**Instructions for the task**
Print the records exactly as they are written.

**Stored items**
[Start of Attachment]
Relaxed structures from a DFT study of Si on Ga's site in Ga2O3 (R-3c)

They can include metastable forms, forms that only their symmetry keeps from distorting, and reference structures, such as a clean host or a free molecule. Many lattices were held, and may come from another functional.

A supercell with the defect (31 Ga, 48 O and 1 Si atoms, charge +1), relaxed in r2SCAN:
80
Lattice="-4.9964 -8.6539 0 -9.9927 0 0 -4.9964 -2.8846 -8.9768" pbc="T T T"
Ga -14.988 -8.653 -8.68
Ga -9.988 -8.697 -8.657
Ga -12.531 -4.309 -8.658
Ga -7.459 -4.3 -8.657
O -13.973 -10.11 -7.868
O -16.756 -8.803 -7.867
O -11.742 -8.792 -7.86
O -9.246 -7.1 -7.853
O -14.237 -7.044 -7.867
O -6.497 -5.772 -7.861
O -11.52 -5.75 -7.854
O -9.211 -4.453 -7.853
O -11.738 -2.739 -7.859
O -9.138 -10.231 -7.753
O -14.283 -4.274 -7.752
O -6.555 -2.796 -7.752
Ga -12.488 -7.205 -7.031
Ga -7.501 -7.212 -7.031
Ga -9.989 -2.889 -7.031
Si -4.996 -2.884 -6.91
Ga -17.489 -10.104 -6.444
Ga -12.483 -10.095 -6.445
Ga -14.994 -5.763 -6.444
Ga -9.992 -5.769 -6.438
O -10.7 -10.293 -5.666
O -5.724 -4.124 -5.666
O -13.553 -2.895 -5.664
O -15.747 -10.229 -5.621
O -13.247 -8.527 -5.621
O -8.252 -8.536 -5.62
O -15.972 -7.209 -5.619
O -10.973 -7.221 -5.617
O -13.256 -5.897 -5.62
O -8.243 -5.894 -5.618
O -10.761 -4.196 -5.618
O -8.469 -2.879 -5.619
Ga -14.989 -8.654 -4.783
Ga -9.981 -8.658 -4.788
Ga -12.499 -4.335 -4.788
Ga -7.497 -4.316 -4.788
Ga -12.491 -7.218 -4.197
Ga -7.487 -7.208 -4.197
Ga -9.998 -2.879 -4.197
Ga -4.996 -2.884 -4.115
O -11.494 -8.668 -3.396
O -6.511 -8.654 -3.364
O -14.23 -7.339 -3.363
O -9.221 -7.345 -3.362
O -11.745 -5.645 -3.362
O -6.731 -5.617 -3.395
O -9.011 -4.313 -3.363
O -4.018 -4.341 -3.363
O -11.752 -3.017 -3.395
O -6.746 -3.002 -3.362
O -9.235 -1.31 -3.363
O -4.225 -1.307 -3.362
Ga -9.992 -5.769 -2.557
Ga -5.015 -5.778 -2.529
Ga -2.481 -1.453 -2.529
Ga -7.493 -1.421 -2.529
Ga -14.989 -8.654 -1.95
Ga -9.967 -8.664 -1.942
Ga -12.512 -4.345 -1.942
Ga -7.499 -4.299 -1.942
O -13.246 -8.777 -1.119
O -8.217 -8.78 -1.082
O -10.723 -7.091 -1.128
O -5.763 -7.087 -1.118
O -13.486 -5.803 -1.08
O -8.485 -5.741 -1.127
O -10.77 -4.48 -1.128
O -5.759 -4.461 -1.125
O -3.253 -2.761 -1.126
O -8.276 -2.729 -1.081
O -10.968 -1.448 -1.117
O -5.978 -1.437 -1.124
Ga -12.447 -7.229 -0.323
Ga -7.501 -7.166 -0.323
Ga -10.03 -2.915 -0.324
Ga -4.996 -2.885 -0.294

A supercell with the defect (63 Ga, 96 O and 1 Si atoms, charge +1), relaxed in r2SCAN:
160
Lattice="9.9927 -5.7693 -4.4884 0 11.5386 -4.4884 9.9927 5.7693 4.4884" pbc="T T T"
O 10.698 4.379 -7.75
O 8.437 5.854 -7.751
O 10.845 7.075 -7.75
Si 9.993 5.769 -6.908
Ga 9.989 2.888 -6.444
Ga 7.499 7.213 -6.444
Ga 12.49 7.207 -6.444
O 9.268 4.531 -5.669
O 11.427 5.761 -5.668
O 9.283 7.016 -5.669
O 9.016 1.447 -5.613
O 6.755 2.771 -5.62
[End of Attachment]
**Reply**
Relaxed structures from a DFT study of Si on Ga's site in Ga2O3 (R-3c)

They can include metastable forms, forms that only their symmetry keeps from distorting, and reference structures, such as a clean host or a free molecule. Many lattices were held, and may come from another functional.

A supercell with the defect (31 Ga, 48 O and 1 Si atoms, charge +1), relaxed in r2SCAN:
80
Lattice="-4.9964 -8.6539 0 -9.9927 0 0 -4.9964 -2.8846 -8.9768" pbc="T T T"
Ga -14.988 -8.653 -8.68
Ga -9.988 -8.697 -8.657
Ga -12.531 -4.309 -8.658
Ga -7.459 -4.3 -8.657
O -13.973 -10.11 -7.868
O -16.756 -8.803 -7.867
O -11.742 -8.792 -7.86
O -9.246 -7.1 -7.853
O -14.237 -7.044 -7.867
O -6.497 -5.772 -7.861
O -11.52 -5.75 -7.854
O -9.211 -4.453 -7.853
O -11.738 -2.739 -7.859
O -9.138 -10.231 -7.753
O -14.283 -4.274 -7.752
O -6.555 -2.796 -7.752
Ga -12.488 -7.205 -7.031
Ga -7.501 -7.212 -7.031
Ga -9.989 -2.889 -7.031
Si -4.996 -2.884 -6.91
Ga -17.489 -10.104 -6.444
Ga -12.483 -10.095 -6.445
Ga -14.994 -5.763 -6.444
Ga -9.992 -5.769 -6.438
O -10.7 -10.293 -5.666
O -5.724 -4.124 -5.666
O -13.553 -2.895 -5.664
O -15.747 -10.229 -5.621
O -13.247 -8.527 -5.621
O -8.252 -8.536 -5.62
O -15.972 -7.209 -5.619
O -10.973 -7.221 -5.617
O -13.256 -5.897 -5.62
O -8.243 -5.894 -5.618
O -10.761 -4.196 -5.618
O -8.469 -2.879 -5.619
Ga -14.989 -8.654 -4.783
Ga -9.981 -8.658 -4.788
Ga -12.499 -4.335 -4.788
Ga -7.497 -4.316 -4.788
Ga -12.491 -7.218 -4.197
Ga -7.487 -7.208 -4.197
Ga -9.998 -2.879 -4.197
Ga -4.996 -2.884 -4.115
O -11.494 -8.668 -3.396
O -6.511 -8.654 -3.364
O -14.23 -7.339 -3.363
O -9.221 -7.345 -3.362
O -11.745 -5.645 -3.362
O -6.731 -5.617 -3.395
O -9.011 -4.313 -3.363
O -4.018 -4.341 -3.363
O -11.752 -3.017 -3.395
O -6.746 -3.002 -3.362
O -9.235 -1.31 -3.363
O -4.225 -1.307 -3.362
Ga -9.992 -5.769 -2.557
Ga -5.015 -5.778 -2.529
Ga -2.481 -1.453 -2.529
Ga -7.493 -1.421 -2.529
Ga -14.989 -8.654 -1.95
Ga -9.967 -8.664 -1.942
Ga -12.512 -4.345 -1.942
Ga -7.499 -4.299 -1.942
O -13.246 -8.777 -1.119
O -8.217 -8.78 -1.082
O -10.723 -7.091 -1.128
O -5.763 -7.087 -1.118
O -13.486 -5.803 -1.08
O -8.485 -5.741 -1.127
O -10.77 -4.48 -1.128
O -5.759 -4.461 -1.125
O -3.253 -2.761 -1.126
O -8.276 -2.729 -1.081
O -10.968 -1.448 -1.117
O -5.978 -1.437 -1.124
Ga -12.447 -7.229 -0.323
Ga -7.501 -7.166 -0.323
Ga -10.03 -2.915 -0.324
Ga -4.996 -2.885 -0.294

A supercell with the defect (63 Ga, 96 O and 1 Si atoms, charge +1), relaxed in r2SCAN:
160
Lattice="9.9927 -5.7693 -4.4884 0 11.5386 -4.4884 9.9927 5.7693 4.4884" pbc="T T T"
O 10.698 4.379 -7.75
O 8.437 5.854 -7.751
O 10.845 7.075 -7.75
Si 9.993 5.769 -6.908
Ga 9.989 2.888 -6.444
Ga 7.499 7.213 -6.444
Ga 12.49 7.207 -6.444
O 9.268 4.531 -5.669
O 11.427 5.761 -5.668
O 9.283 7.016 -5.669
O 9.016 1.447 -5.613
O 6.755 2.771 -5.62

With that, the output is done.